Long an exciting story stock, SpaceX broke into the big time as a business last year when first NASA, and then the U.S. Air Force, "certified" the company to begin competing against incumbent providers Boeing (NYSE:BA) and Lockheed Martin (NYSE:LMT) on lucrative large satellite launch contracts.
SpaceX wasted no time taking advantage of the opportunity, placing a bid last summer on the Air Force's upcoming launch of a GPS III satellite into orbit. It then received a bit of manna from heaven when, for a few crucial months, Congress effectively prevented Boeing and Lockheed Martin from bidding on GPS III through their United Launch Alliance joint venture (due to a dearth of Russian rocket engines to power ULA's Atlas launch vehicles).
That ban has since been lifted, and ULA is now able to compete for USAF launches again -- but the damage was done. With no ULA to oppose it, SpaceX easily won the GPS III contract. And last week, the U.S. Air Force told us just how easy a win it was.
The contest that was no contest at all
The Pentagon's daily rundown of contracts awarded on Wednesday, April 27, told the tale. In a $82.7 million award, the U.S. Air Force hired SpaceX "to deliver the GPS III satellite to its intended orbit."
The contract, which covers everything from launch vehicle production to mission integration to launch operations to actual launch, wasn't just cheaper than the $200 million or so that ULA had been charging for similar launches in the past. According to the Air Force, SpaceX's offered price was "40% less," according to the Wall Street Journal, than the Air Force had expected to pay. What's more, while ULA did not bid on GPS III, someone else apparently did. (USAF did not identify the other bidder, however.)

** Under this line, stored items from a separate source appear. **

Al2CdO6Pt (space group R-3, no. 148) | ML-r2SCAN shifted to the HSE06 gap | estimated onset–gap separation (E_onset − E_gap): 0.184 eV
BiSbCl6 (space group C2) | ML-r2SCAN shifted to the HSE06 gap + SOC | estimated onset–gap separation (E_onset − E_gap): 0.106 eV
francium manganese scandium selenide (FrMnScSe3) (space group Cmcm, no. 63) | ML-r2SCAN+rVV10 shifted to the HSE06 gap | estimated onset–gap separation (E_onset − E_gap): 0.159 eV
Ca2H2N4O3 (space group P21/c, no. 14) | ML-r2SCAN+rVV10 shifted to the HSE06 gap | estimated onset–gap separation (E_onset − E_gap): 0.098 eV
As2LaO8Pr (space group P-3, no. 147) | ML-r2SCAN shifted to the HSE06 gap (remark: 4f levels left out) | estimated onset–gap separation (E_onset − E_gap): 0.276 eV
Cl3Na5O8Rb2Zr3 (space group P-1, no. 2) | ML-r2SCAN+rVV10 shifted to the HSE06 gap | estimated onset–gap separation (E_onset − E_gap): 0.345 eV
SiF4 (space group P212121) | ML-r2SCAN shifted to the HSE06 gap | estimated onset–gap separation (E_onset − E_gap): 0.663 eV
barium scandium fluoride (BaSc2F8) (space group C2, no. 5) | ML-r2SCAN shifted to the HSE06 gap | estimated onset–gap separation (E_onset − E_gap): 0.114 eV
Ge2P2Sr (space group P42mc, no. 105) | ML-r2SCAN shifted to the HSE06 gap | estimated onset–gap separation (E_onset − E_gap): 0.977 eV
Rb2PbBr4 (space group Cmmm) | ML-r2SCAN shifted to the HSE06 gap + SOC | estimated onset–gap separation (E_onset − E_gap): 0.178 eV
strontium magnesium oxide (SrMg2O3) (space group P21/m, no. 11) | ML-r2SCAN shifted to the HSE06 gap | estimated onset–gap separation (E_onset − E_gap): 0.213 eV
C15H14N2OSe2 (space group P-1, no. 2) | ML-r2SCAN+rVV10 shifted to the HSE06 gap | estimated onset–gap separation (E_onset − E_gap): 0.068 eV
AgRuF5 (space group C2/c) | ML-r2SCAN shifted to the HSE06 gap | estimated onset–gap separation (E_onset − E_gap): 0.058 eV
potassium calcium manganese chloride (KCaMnCl6) (space group C2/c, no. 15) | ML-r2SCAN+U+rVV10 shifted to the HSE06 gap | estimated onset–gap separation (E_onset − E_gap): 0.052 eV
ZnScF5 (space group C2/c) | ML-r2SCAN shifted to the HSE06 gap | estimated onset–gap separation (E_onset − E_gap): 0.428 eV
AsLi4S8Y3 (space group R-3m, no. 166) | ML-r2SCAN shifted to the HSE06 gap | estimated onset–gap separation (E_onset − E_gap): 0.453 eV
niobium manganese oxide (Nb2Mn3O8) (space group C2, no. 5) | ML-r2SCAN+U shifted to the HSE06 gap | estimated onset–gap separation (E_onset − E_gap): 0.135 eV
cadmium zinc selenide (CdZn4Se5) (space group P3m1, no. 156) | ML-r2SCAN shifted to the HSE06 gap + SOC | estimated onset–gap separation (E_onset − E_gap): 0.134 eV
Ba2Ag3OF10 (space group P212121) | ML-r2SCAN shifted to the HSE06 gap | estimated onset–gap separation (E_onset − E_gap): 0.029 eV
nickel aluminum chromium oxide (NiAlCrO4) (space group P4122, no. 91) | ML-r2SCAN+U shifted to the HSE06 gap | estimated onset–gap separation (E_onset − E_gap): 0.129 eV
C5H6Cl3GeN (space group P21/c, no. 14) | ML-r2SCAN+rVV10 shifted to the HSE06 gap | estimated onset–gap separation (E_onset − E_gap): 0.078 eV
lanthanum tin oxide (LaSn4O8) (space group Imm2, no. 44) | ML-r2SCAN+U shifted to the HSE06 gap | estimated onset–gap separation (E_onset − E_gap): 0.549 eV
C19H17FO2 (space group P-1, no. 2) | ML-r2SCAN+rVV10 shifted to the HSE06 gap | estimated onset–gap separation (E_onset − E_gap): 0.044 eV
Ag2MgTi2S6 (space group P-31m) | ML-r2SCAN shifted to the HSE06 gap | estimated onset–gap separation (E_onset − E_gap): 0.258 eV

Output of a DFT surrogate.

Crystal & Symmetry & Functional & Remark & Result \\
\hline
orthorhombic BaPd(010)/chalcopyrite AgInTe₂(110) interface & - & ML-r2SCAN+rVV10 & this method failed a lab check & interfacial work of separation 1.11 J/m² \\
Tl3CoCu2SnF13 & P-1 & ML-r2SCAN+U & - & CBM effective mass 10.5 m_0 \\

InGaSe3 (space group P31c) was studied in ML-r²SCAN+rVV10, where its enthalpy of formation equals -0.67 eV per atom.
Within ML-r²SCAN+rVV10, Ba2Bi (space group I4/mmm, #139) is found to have an enthalpy of formation of -1.00 eV per atom.
K3LiHf11S24 (space group P-1) was studied in ML-r²SCAN+rVV10, where its enthalpy of formation equals -1.81 eV per atom.
Cu4AgSnTe12Mo4 (space group R-3m) was studied in ML-r²SCAN+rVV10, where its enthalpy of formation equals -0.14 eV per atom.
Ti4NbRu (space group C2/m) was studied in ML-r2SCAN, where its enthalpy of formation equals -0.24 eV per atom.
Ag2Cu9AuO6 (space group P-3m1, #164) was studied in ML-r²SCAN+U, where its enthalpy of formation equals -0.46 eV per atom.
Within ML-r²SCAN+rVV10, In4Ga3Ag8AsSe16 (space group P2, #3) is found to have an enthalpy of formation of -0.40 eV per atom.
Ag3BiSiO4(CO3) (space group P21/m, #11) was studied in ML-r2SCAN, where its enthalpy of formation equals -1.33 eV per atom.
Crystal, Method, Remark, Electron barrier from the first layer into the second [eV]
AgSb0.75Ta0.25O3/PbTi0.75Sn0.25O3 interface grown on AgTa0.75Nb0.25O3(001), an ML model of a dielectric-dependent hybrid + SOC, this method failed a lab check, 0.90
AgTaO3/PbHf0.5Zr0.5O3 interface grown on CaZr0.75Ti0.25O3(001), an ML model of a dielectric-dependent hybrid + SOC, this method failed a lab check, 0.14
β-Ga0.5Al1.5O3/β-Al0.25In0.25Ga1.5O3 interface grown on β-Al0.25In0.25Ga1.5O3(010), an ML model of a dielectric-dependent hybrid + SOC, this method failed a lab check, -1.42
PbSnO3/BiInO3 interface grown on BaSnO3(001), an ML model of a dielectric-dependent hybrid + SOC, this method failed a lab check, 0.70
AgNbO3/Bi0.5Y0.5ScO3 interface grown on PbHf0.75Ti0.25O3(001), an ML model of a dielectric-dependent hybrid + SOC, this method failed a lab check, 1.86
YInO3/PbZr0.25Ti0.75O3 on SrTiO3(001), an ML model of a dielectric-dependent hybrid + SOC, this method failed a lab check, -1.70
β-Ga0.5Al1.5O3/β-AlGaO3 interface grown on β-Al0.25In0.25Ga1.5O3(−201), an ML model of a dielectric-dependent hybrid + SOC, this method failed a lab check, -0.37
KTaO3/LaAlO3 interface grown on LaScO3(001), an ML model of a dielectric-dependent hybrid + SOC, this method failed a lab check, 1.54
β-In0.5Al1.5O3/β-Ga2O3 interface grown on β-Al0.5Ga1.5O3(001), an ML model of a dielectric-dependent hybrid + SOC, this method failed a lab check, -0.77
SrZrO3/Ca0.5Pb0.5Sn0.5Ti0.5O3 interface grown on PbZr0.25Ti0.75O3(001), an ML model of a dielectric-dependent hybrid + SOC, this method failed a lab check, -0.95
KSb0.25Ta0.75O3/AgNbO3 interface grown on SrZr0.75Ti0.25O3(001), an ML model of a dielectric-dependent hybrid + SOC, this method failed a lab check, -0.73
PbSnO3/LaScO3 interface grown on Sr0.5Pb0.5ZrO3(001), an ML model of a dielectric-dependent hybrid + SOC, this method failed a lab check, 2.58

Compound & Symmetry & System & Theory & Remark & Result \\
\hline
LaF₃ (lanthanum fluoride) & P-1 & - & ML-r²SCAN & without LO-TO splitting & maximum zone-center phonon frequency (no LO-TO splitting) 438 cm-1 \\
film of R-3m MgCN₂(01-12) on R-3 CaPdF₆(01-12) & - & - & ML-r²SCAN+rVV10 with HSE06 band edges & - & valence band offset of the film with respect to the substrate 3.06 eV \\
ZrMo₂O₈ (zirconium molybdate) & P-3m1 & (0001) slab & ML-r²SCAN & - & E_vac − E_VBM 9.27 eV \\
non-crystalline WZrBON (20 at.% W, 7.9 at.% Zr, 3.8 at.% B, 41.6 at.% O and 26.6 at.% N) & - & - & ML-r²SCAN+rVV10 & a learned potential made the glass & elastic modulus 100 GPa \\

What it means to investors
Who could that other mystery bidder have been? Only the Air Force knows -- and they're not telling. Whoever it was that bid against SpaceX, clearly, they got stomped last week. Where things get really interesting, though, is when the next GPS contract goes up for bid (a total of 32 are planned).
Here are two potential scenarios to ponder: According to one former ULA executive, the best price that Boeing and Lockheed's joint venture can offer the Air Force at present is $200 million. Now, someone apparently told the Air Force that by opening up the contracts to bidding, they could attract an offer of $140 million or thereabouts, cutting 30% off of ULA's list price. But then SpaceX stepped up and beat even that target price by 40%.
To me, that means that whoever bids on the next GPS III launch contract is going to have to dig very deep indeed to come up with a number that will beat SpaceX's price.
But here's the other scenario: SpaceX has never launched an Air Force satellite before. This will be its maiden launch as a "certified" USAF provider. So what happens if -- heaven forfend -- SpaceX's rocket explodes? (It's happened before.) At that point, the Air Force will have a very difficult decision to make:
To date, United Launch Alliance has sent up 106 rockets in a row, without suffering a single mishap. Over in Europe, Arianespace has launched 71 successful missions in a row. So, faced with the choice between a cut-rate but riskier option from SpaceX, or a reliable but pricey bid from someone else, would the Air Force give SpaceX a second chance on the next upcoming GPS III launch?
As we count down the months, weeks, days, hours, and minutes before that first SpaceX GPS III launch in 2018, it can't hurt to plan ahead -- and start thinking about what might happen if things go wrong.